The Canadian Water Resources Journal has published a special issue on the Hydrogeology of the transboundary Châteauguay River Watershed (2543 km2, 57% in Québec and 43% in New York - 100 000 (or 250 000 depending on the text in the issue) inhabitants on the Canadian side with 20 000 domestic wells, overall dependant on groundwater for 67% of total water use). This is a mostly unconfined or semi-confined aquifer system with northwards groundwater flows that discharge in the St-Lawrence River (see Lavigne, Natsev and Lefebvre, Numerical Simulation of Groundwater Flow in the Châteauguay River Aquifers, p.469 & ff.), making the U.S.A. portion of the aquifer system part of an international watercourse as defined by article 2 of the 1997 UN Convention on non-navigational water uses.
The CWRJ special issue presents the principal results of a large scale project conducted from 2003 to 2007 by a variety of participants on both sides of the border. This is only the 3rd aquifer system mapped in details in Québec. However, it is reported that the success of this project has led to the launch of the current provincial groundwater mapping programme under which five major studies (in la Mauricie, Centre-du-Québec, Saguenay-Lac-Saint-Jean, Abitibi-Témiscamingue and Montérégie-Est) are expected to be completed in 2013.
In addition to the wealth of hard scientific information on the Châteauguay watershed, the special issue includes an article exploring groundwater allocation on the Québec side of the watershed from a social science perspective: Marie-Pierre Dagenais, Analyse Sociologique de l'Allocation de l'Eau Souterraine: L'Exemple de Franklin, Québec, p.543 & ff (in French). The events studied by Dagenais' article relate to commercial bottling projects on a municipal territory in an agricultural zone.
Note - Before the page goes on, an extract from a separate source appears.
DFT results

magnesium cyanamide(11-20) surface in R-3m, 6.5 Å film by MGGAC → EA 1.33 eV
M-fergusonite lutetium niobate, Sc_Lu, 1 in 4 by MS-B86bl (remark: doubtful: it includes the strain energy of another functional's geometry) → substitution energy 0.48 eV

The article shows that municipal residents mobilised together with farmers against the bottling projects due to the possibility of water shortage resulting from increased withdrawal. Lack of reliable information and institutional capacity played a significant part in the escalation of the social conflict from the civil society's perspective. At the same time appeared an asymmetrical relationship where administrative authorities at provincial level favoured direct, bilateral and private information sharing with the bottling project promoters to the exclusion of other stakeholders. It seems that the opacity of the institutions for groundwater allocation, as well as the fragmented skein of applicable laws and regulations played a part in the development of the conflict resulting from the bottling projects (the tail end of the ensuing judicial saga was discussed in an older post).